At this point whatever sense of purpose these Gods gave their followers does not outweigh the cost in human blood. However, I’m not going to impute that badness to modern-day shamans in the highlands of Guatemala whose syncretic spiritual practices borrow from the religious beliefs of those same cultures. 

On the flip-side, I’m also hesitant to automatically assume that any bad manifestation of any faith is not “true” Islam, Mormonism, Catholicism, or what have you. Religion at its worse as well as at its best draws from the faith and often from the same sources.  

Second, focus on outcomes and not beliefs. Virtually all faiths have weird and sometimes problematic little passages that they have collectively chosen to ignore. Religionists tend to roll their eyes when we hear some argument along the lines of “you must do X because your holy book says Y.” There’s a long interpretive history underneath the surface that is taken for granted when relying on naive surface readings of the text, and you can point out that a particular passage is problematic without assuming it somehow bores into the essential core of the faith.

Perhaps more controversially this is a heuristic I employ for, for example, Scientology. I don’t care for the current organization because of the abuses that have happened under it and its leaders’ watches, but in principle I could see me not having any issues with a later, post-David Miscavige Scientology in the same way I have no problem with highland Mayan shamans.    

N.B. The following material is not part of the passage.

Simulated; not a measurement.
{"formula": "C7H8MnO7", "space_group": "P3_221", "property": "magnetocrystalline anisotropy and orbital moments", "method": {"name": "r²SCAN with spin–orbit coupling, by second variation with a local stand-in for r²SCAN's exchange–correlation kernel in the spins' response", "program": "dft", "known_error": "On insulators with first-row d³ or high-spin d⁵ ions in our tests, it missed the measured anisotropy by up to 0.35 meV per magnetic atom."}, "notes": ["These values belong to the calculated collinear order, which may well not be the real one, and another order would have others.", "The finest k-mesh has 72 points, with 772 empty bands and a smearing of 0.05 eV.", "The anisotropy is for 0 K, and includes the dipolar energy.", "The remaining notes are on the crystal's structure and ground state.", "Without a U, the gap in r²SCAN+rVV10 of a compound with moments on an open d shell can be several times too narrow.", "r²SCAN+rVV10 can choose the wrong magnetic order, or give one to a crystal that really has none."], "caution": "Some of these results are doubtful; see the notes after them.", "values": {"anisotropy_constant_MJ_per_m3": -0.035, "anisotropy_energy_meV_per_magnetic_atom": -0.055, "easy_plane_at_right_angles_to": "c", "direction_is_clear_of_the_known_error": false}, "structure": {"cell": {"a": 9.017, "c": 10.733}, "sites": [["Mn", "3a", 0.0305, 0, "2/3"], ["H", "6c", 0.0734, 0.4736, 0.6394], ["H", "6c", 0.128, 0.7492, 0.5506], ["H", "6c", 0.1835, 0.7967, 0.3609], ["H", "6c", 0.3024, 0.736, 0.4178], ["C", "3b", 0.2587, 0, "1/6"], ["C", "3b", 0.4221, 0, "1/6"], ["C", "3b", 0.7297, 0, "1/6"], ["C", "6c", 0.0411, 0.5185, 0.7233], ["C", "6c", 0.0448, 0.6741, 0.725], ["O", "3b", 0.8765, 0, "1/6"], ["O", "6c", 0.0551, 0.2196, 0.9295], ["O", "6c", 0.088, 0.7837, 0.6274], ["O", "6c", 0.1869, 0.7158, 0.421]], "relaxed_in": "r²SCAN+rVV10", "starting_structure": "a measured one from the Crystallography Open Database"}, "ground_state": {"method": "r²SCAN+rVV10", "program": "dft", "energy_above_hull_meV_per_atom": 163, "magnetic_order": "antiferromagnetic"}, "notes_on_the_results": {"notes": ["In the calculated order, spins are opposed in all of the Mn–Mn pairs at 3.61 Å. The real crystal's pattern can be another.", "Spin–orbit coupling is added to the collinear state by second variation. In r²SCAN the spin moments within atomic spheres are Mn ±4.10 μB. Without spin–orbit coupling, and on a rough k-mesh, the gap is about 2.4 eV.", "The spins come out lying in the plane at right angles to c. Along c they cost 0.055 meV per magnetic atom more, so K = −0.0353 MJ/m³. In our tests on insulators semilocal functionals have missed by as much as this K, so which direction is easiest is in some doubt.", "In meV per magnetic atom, the energy along a less that along c is made of +0.011 from spin–orbit coupling in second variation and −0.066 from the dipolar fields of every atom's moment, an anion's too (without a sample's shape). Half the change in each element's spin–orbit energy is Mn +0.013, H +0.000, C +0.000, O −0.002. That splits what two elements cause together equally between them, and would add up to the first part if second order were exact.", "Orbital moments within atomic spheres are all under 0.002 μB."]}, "run_times": {"this_property": ["r²SCAN single point with force-theorem magnetic anisotropy, 2 runs (138 atoms, 9 k-points, spin-polarised): 11 min and 38 min (72-point k-mesh for the non-self-consistent bands) on 16 vCPUs (AMD EPYC).", "pymatgen, Ewald sums of magnetic dipoles: 1 s on 4 vCPUs (AMD EPYC).", "Together these used 13 vCPU-hours."]}}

My disdain here has nothing to do with their beliefs, and I bristle at the “appeal to weirdness” with Scientology when people bring up, say, Xenu or DC-8 airliners. Again, as a faith that is often attacked using the “appeal to weirdness” we should think twice about imposing the same on others. As is often noted, weirdness is relative. In 1990s Utah gold plates are the most normal thing in the world, in 17th century Italy so are churches built around the body parts of dead saints, and much of modern secular ideology would be weird by any pre-19th century standard. Weirdness itself is not any kind of argument against validity. 

One last point I’ll make on this is that even if the interpretation of beliefs are themselves problematic, we should be generous about not letting that tar the entire belief system. It’s not bad or inaccurate to simply point out that the Nation of Islam is clearly antisemitic and should change on that point, but we should give them the benefit of the doubt about that not being their defining feature and being able to isolate that out. 

In my opinion, one of the most atrocious religious beliefs ever invented by mankind–greater than any racist, crazy, or hateful doctrine, is the relatively mainstream belief that God physically tortures people for eternity for believing the wrong things, not having been baptized, or this or that thing. If I can break bread and respect parts of the religious faith of people who think that God is going to hold me over an open flame for eternity, then I can deal with a lot of other beliefs.


Comments

One response to “When is it Okay to Criticize Another Faith?”

  1. Your last paragraph! I have privately thought that the belief in a God who is like this has to be responsible for so much of the violence that plagues our culture. It feels blasphemous to me. With a God so evil why do you even need Satan? To me worshipping this version of God would be impossible. What does it do to the way you view other people when you believe that God is willing to torture them for eternity?